▶ **WHAT YOU HAVE TO DO**: Tally the lines below that contain the word "effective", and give only that number.

● ● ● ● ● ● ●

crystal	symmetry	system	method	result	expt.
TaCoRh	No. 12	-1.5% biaxial strain in the (001) plane	PBEsol	frequency of the lowest Γ-point optical mode (negative values denote imaginary frequencies) 111.3 cm⁻¹	-
gamma′-trinickel aluminide	-	+3.6% biaxial strain in the (110) plane, other dimensions held	SOGGA	density of states N(E) averaged over approximately EF ± 0.2 eV 0.946 states/eV per atom; mean magnitude of the group velocity on the Fermi surface 2.286 10⁵ m/s; spin polarization ratio near the Fermi energy -44.65 %; maximum local spin moment 0.260 Bohr magnetons; E_strained − E_unstrained 38.45 meV atom⁻¹; mean biaxial stress (tension positive) 14.79 GPa	unstrained Ni3Al (cubic Cu3Au type (L1_2), Pm-3m): ordered moment 0.075 μB (for Ni, magnetisation)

Calculated properties

r2SCAN+rVV10 gives I4 Pb1 Sr4 (C2/m) a highest phonon frequency ω$_{max}$ of 158 cm-1, a frequency of the highest longitudinal optical (LO) mode at the Γ point of 158 cm-1, a phonon band center of 80 cm-1, a Debye temperature from the first moment of the phonon density of states of 153 K, a widest phononic band gap of 0 cm-1 and a vibrational zero-point energy of 14.8 meV per atom.
r2SCAN predicts that Ba3(BO3)2 (R-3c) has a highest phonon frequency ω$_{max}$ of 1292 cm-1 and a frequency of the highest longitudinal optical (LO) mode at the Γ point of 1292 cm-1.
r2SCAN predicts that Ga5P3Te2S (Pmm2) has a highest phonon frequency ω$_{max}$ of 392 cm-1, a frequency of the highest longitudinal optical (LO) mode at the Γ point of 392 cm-1, a phonon band center of 204 cm-1, a Debye temperature from the first moment of the phonon density of states of 392 K, a widest phononic band gap of 70 cm-1 and a vibrational zero-point energy of 38.0 meV per atom.
r2SCAN+rVV10 gives Ag2 Si1 Te4 Zn1 (I-42m) a highest phonon frequency ω$_{max}$ of 355 cm-1, a frequency of the highest longitudinal optical (LO) mode at the Γ point of 355 cm-1, a phonon band center of 130 cm-1, a Debye temperature from the first moment of the phonon density of states of 250 K, a widest phononic band gap of 145 cm-1 and a vibrational zero-point energy of 24.2 meV per atom.
r2SCAN gives Ag2 S2 Sr1 (P-3m1) a highest phonon frequency ω$_{max}$ of 275 cm-1, a phonon band center of 134 cm-1, a Debye temperature from the first moment of the phonon density of states of 257 K, a widest phononic band gap of 23 cm-1, a vibrational zero-point energy of 24.9 meV per atom and a specific heat at constant volume at 298 K of 0.325 J/(g K).
r2SCAN predicts that B1 Be2 H1 O4 (Pbca) has a highest phonon frequency ω$_{max}$ of 3600 cm-1, a phonon band center of 785 cm-1, a Debye temperature from the first moment of the phonon density of states of 1506 K, a widest phononic band gap of 2057 cm-1, a vibrational zero-point energy of 146.0 meV per atom and a specific heat at constant volume at 298 K of 1.02 J/(g K).
r2SCAN predicts that As2 In1 La1 O8 (I-4) has a highest phonon frequency ω$_{max}$ of 868 cm-1, a frequency of the highest longitudinal optical (LO) mode at the Γ point of 868 cm-1, a phonon band center of 380 cm-1, a Debye temperature from the first moment of the phonon density of states of 729 K, a widest phononic band gap of 183 cm-1 and a vibrational zero-point energy of 70.7 meV per atom.
r2SCAN predicts that Al1 O6 Te1 Y1 (P-31c) has a highest phonon frequency ω$_{max}$ of 792 cm-1, a frequency of the highest longitudinal optical (LO) mode at the Γ point of 792 cm-1, a phonon band center of 420 cm-1, a Debye temperature from the first moment of the phonon density of states of 805 K, a widest phononic band gap of 15 cm-1 and a vibrational zero-point energy of 78.1 meV per atom.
optB88-vdW//r2SCAN+rVV10 gives the reaction Ru(tmm)(CO)3 → C7H5O3Ru* + H* (by C-H scission; Ru(tmm)(CO)3 = tricarbonyl(trimethylenemethane)ruthenium) at a full inhibitor layer of 1,3-dimethylimidazol-2-ylidene (bound by IMe → C5H7N2* + ½ H2; 3.8 per nm²), less one molecule per cell, on pristine Ru(0001) (1.57 nm² surface unit cell) (remark: not checked against measurements) a ΔEr for forming the adsorbed products from the non-interacting reactants of -0.71 eV.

Calculated properties

[r2SCAN+rVV10] non-crystalline Y0.63Sc0.21Zr0.09Hf0.07O1.05N0.35 (remark: a learned potential made the glass; this method failed its lab check; its conductivities tend to be low): κ at 300 K in the Allen-Feldman model = 0.906 W m-1 K-1, 300 K thermal diffusivity = 0.396 mm²/s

Crystal, Space group, Case, Theory, Remark, Result, measured
tetragonal Mg₅Pd₄Pt, P4/mmm, applied [100]–[001] shear of +2.25%, DFT (r2SCAN), -, average nearest-neighbor distance ⟨dNN⟩ 2.705 angstrom; distance from palladium to the closest atom in its first coordination shell 2.703 angstrom; distance from Pd to its farthest first-shell neighbor 3.374 angstrom, -
orthorhombic Nb₁₅Co, Cmmm, -, PET-MAD-S 1.6 (machine-learned potential), -, V/N 17.6 Å^3/atom, -
Pb3Zn2Se2Te3, R3m, -, DFT (PBEsol), -, heat of formation -0.33 eV atom⁻¹, -
chalcopyrite magnesium germanium diarsenide, -, under 1 GPa pressure, DFT (PBEsol), -, reciprocal of the direction-averaged inverse hole effective mass 0.144 m_0, -
tetragonal V₂Ru, I4/mmm, -, RPA@PBEsol, doubtful: it includes the strain energy of another functional's geometry, heat of formation -0.34 eV atom⁻¹, -
tetragonal dizirconium silicide, I4/mcm, [001] axis strained uniaxially by -0.75%, rMS-RPBEl, -, V/N 19.4 Å^3/atom, unstrained Zr2Si (I4/mcm): volume 19.29 Å³/atom (diffraction)
Nb2CoIr, Pmn21, -3% biaxial strain in the (010) plane, DFT (PBEsol), -, V/N 15.1 Å^3/atom, -
tetragonal PtNi₄, I4/mmm, alternating spin-up and spin-down (100) planes, DFT (PBEsol), doubtful: a label or description may not fit the structure that was computed, mass density 12.50 g/cm³; average nearest-neighbor distance ⟨dNN⟩ 2.461 angstrom, -
rhombohedral Ca₂NiPdO₆, R3̄, "R3̄ ordering, 0% unlike pairs", hybrid DFT (HSE06), -, ΔE relative to the R3 configuration 6.167 meV per atom, -
orthorhombic Ta₂W₃N₅, Amm2, "+2% biaxial strain in (001), no Poisson relaxation", DFT (r2SCAN), -, DOS within ~0.2 eV of EF 0.412 states/eV per atom; elastic strain energy 23.05 meV per atom; ⟨σ∥⟩ (tension positive) 17.03 GPa, -
cubic Ba₂IrO₆, Fm3̄m, -, HISS, -, DOS within ~0.2 eV of EF 0.546 states/eV per atom, -
orthorhombic TaW₃Mo₄Ru₄Pt₄, Immm, -1.5% isotropic strain within the (001) plane, DFT (PBEsol), -, calculated Eg 0.00 eV, -
stannite Cu₂ZnSiTe₄, I4̄2m, +1.6% isotropic strain within the (001) plane, M06-HF, -, calculated Eg 5.71 eV, "unstrained Cu2ZnSiTe4 (tetragonal, I-42m): band gap 1.47 eV"
rhombohedral ZnAl₄As₄S, R3m, -1.2% isotropic strain within the (0001) plane, MS2, -, reciprocal of the direction-averaged inverse hole effective mass 0.364 m_0, -
tetragonal SrMg₂AlGe, I4mm, -, DFT (r2SCAN), -, heat of formation -0.36 eV atom⁻¹, -
rhombohedral Sn₂BiNbO₆, R3, [112̄0] axis strained uniaxially by +1.5%, LC-ωPBE, -, calculated lowest direct bandgap 7.970 eV, -
Ga2ZrO5, Cmcm, -, DFT (PBEsol), -, me* 0.38 m_0, -
tetragonal Mg₇NiO₈, P4/mmm, -, DFT (PBEsol), doubtful: two programs disagree under PBEsol, spin polarisation in the vicinity of the Fermi level -12.58 %, -
CoRh3P4S4, R3, -, DFT (PBEsol), -, heat of formation -0.79 eV atom⁻¹, -
trigonal Co₃Zn₂Si, P3̄m1, -, DFT (r2SCAN), -, V/N 11.0 Å^3/atom, -
orthorhombic Ag₂MgGeS₂Se₂, Fmm2, -, hybrid DFT (HSE06), -, mass density 4.572 g/cm³; average nearest-neighbor distance ⟨dNN⟩ 2.382 angstrom; cell length a 7.939 angstrom; unit-cell parameter b 8.151 angstrom; c-axis length 12.00 angstrom; average distance from the Mg site to its 4 nearest neighbors 2.551 angstrom, -
orthorhombic Pb₃ZnSSe₃, Amm2, -, DFT (r2SCAN), -, calculated Eg 0.79 eV, -
inverse Heusler Mn₂CoAl, -, -, DFT (r2SCAN), doubtful, V/N 13.0 Å^3/atom, -
tetragonal K₄Sn₄As₂BiSb, I4mm, -, PET-MAD-S 1.6 (machine-learned potential), -, V/N 35.5 Å^3/atom, -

● ● ● ● ● ● ●

▶ **SOLUTION TO THE EXERCISE**: 2